Task Force 59 was created in Bahrain in September 2021 to integrate unmanned systems and artificial intelligence into the Pentagon’s Middle East operations, after a series of drone attacks blamed on Iran.
Iranian Foreign Minister Hossein Amir-Abdollahian said earlier in the day that the pervasive presence of unmanned vessels by extra-regional countries has doubled the region’s problems.
“We consider the presence of [extra-regional] forces in the region to be a threat to the peace and stability of the region, and we believe that they have become a threat to the Persian Gulf region and the Oman Sea, as well as energy security in the region,” Amir-Abdollahian said at a joint press conference with his Omani counterpart Sayyid Badr Albusaidi in Tehran.
He added the Islamic Republic believes that regional countries are capable of preserving the peace and security of the region by themselves.
Top Iranian officials and commanders have repeatedly warned against the presence of foreign forces in the region, saying Tehran deems such presence to be contradictory to regional peace, stability, and cooperation.

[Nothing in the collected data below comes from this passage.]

Q: What does r²SCAN give for the molybdenum sulfide Mo₃S₄ (P1̄)?
A: The Mo–S nearest-neighbor distance is 2.36 angstrom.

Task: estimate the r²SCAN result for Ge (P43212).
Answer: minimum Ge–Ge interatomic distance 2.48 angstrom

Task: estimate the r²SCAN result for the tantalum vanadium oxide TaVO₅ (P2₁/c).
Answer: V–O nearest-neighbor distance 1.69 angstrom and Ta–O nearest-neighbor distance 1.90 angstrom

Q: What does r²SCAN give for intermetallic Ca₃Ag₄In₂ (C2/m)?
A: The Ag–In nearest-neighbor distance is 2.77 angstrom and the Ca–Ag nearest-neighbor distance is 3.12 angstrom.

Task: estimate the r2SCAN+rVV10 result for YPSe2S2 (P-1).
Answer: P–S nearest-neighbor distance 2.00 angstrom, P–Se nearest-neighbor distance 2.22 angstrom and Y–S nearest-neighbor distance 2.72 angstrom

Task: estimate the r²SCAN result for the silver iron fluoride Ag₃FeF₈ (P1).
Answer: Fe–F nearest-neighbor distance 1.88 angstrom and Ag–F nearest-neighbor distance 2.11 angstrom

Q: What does r2SCAN+rVV10 give for KHg2(SO3)Cl3 (Cmc21)?
A: The S–O nearest-neighbor distance is 1.46 angstrom, the Hg–Cl nearest-neighbor distance is 2.32 angstrom, the Hg–S nearest-neighbor distance is 2.39 angstrom and the K–O nearest-neighbor distance is 2.61 angstrom.

Q: What does r2SCAN+rVV10 give for the sodium tin arsenide NaSn₂As₂ (R3̄m)?
A: The Sn–As nearest-neighbor distance is 2.68 angstrom and the Na–As nearest-neighbor distance is 3.06 angstrom.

Meanwhile, Kurilla also said that in addition to the unmanned vessels, the US is “building an experimentation program here in the Middle East to beat adversary drones with our partners.”

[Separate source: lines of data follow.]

Simulation summary

Formula & Space group & Theory & Remark & Formation energy [eV per atom] & experimental value \\
\hline
BeCl$_{2}$ & P$\bar{3}$m1, trigonal & DFT-LDA & - & -1.43 & BeCl2 (α): formation enthalpy = -490 kJ/mol (single crystal, 298 K) \\
SrMn$_{2}$Al$_{2}$O$_{7}$ & C2/c, monoclinic & PBE+U & - & -2.73 & - \\
WSbI & P$\bar{6}$m2, hexagonal & DFT-LDA & doubtful: it includes the strain energy of another functional's geometry & 0.39 & - \\
ordered PbS$_{0.2}$Te$_{0.8}$ & I4/mmm, tetragonal & DFT (PBE) & - & -0.41 & - \\
BaTiSe$_{2}$H$_{2}$ & Pmm2, orthorhombic & DFT (PBEsol) & doubtful: it includes the strain energy of another functional's geometry & -0.92 & - \\
VHfSi$_{2}$ & Pmmm, orthorhombic & DFT (PBEsol) & - & -0.38 & - \\
ordered Pb$_{2}$Si$_{0.5}$Ge$_{2.5}$ & Imm2, orthorhombic & LAK & doubtful: it includes the strain energy of another functional's geometry & 0.26 & - \\
PbMgI$_{4}$ & R$\bar{3}$m, rhombohedral & r2SCAN meta-GGA & doubtful: it includes the strain energy of another functional's geometry & -0.87 & - \\
MgZnO2 & Imma & optB88-vdW & doubtful: it includes the strain energy of another functional's geometry & -2.38 & - \\
MgZnSn2O6 & Pmc21 & r2SCAN meta-GGA & doubtful: it includes the strain energy of another functional's geometry & -2.04 & - \\
Si$_{4}$C$_{3}$Ge & R3m, rhombohedral & r2SCAN+rVV10 & doubtful: it includes the strain energy of another functional's geometry & 0.02 & - \\
CuAl$_{3}$ & Pm$\bar{3}$m, cubic & DFT-LDA & - & -0.05 & - \\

He was apparently referring to Iranian drones, which he claimed to be “the greatest technological threat to regional security.”
Although faced with severe US sanctions targeting its military, Iran has successfully advanced its defense program in recent years, achieving what the former head of the US Central Command once called “overmatch” – a level of military capability in which a country is extremely difficult to be defeated.
Iran “can strike effectively across the breadth and depth of the Middle East. They could strike with accuracy, and they could strike with volume,” General Frank McKenzie said last year.
“Iran’s strategic capacity is now enormous,” he said. “They’ve got overmatch in the theater – the ability to overwhelm.”
Despite the commotion created over its military development, Iran has made clear that its missile and drone programs are defensive in nature.
The Islamic Republic keeps reassuring its neighbors that it wants peace and stability in the region and friendly ties with neighbors. The country has also voiced willingness to provide advanced scientific and military technologies to friendly and neighborly states.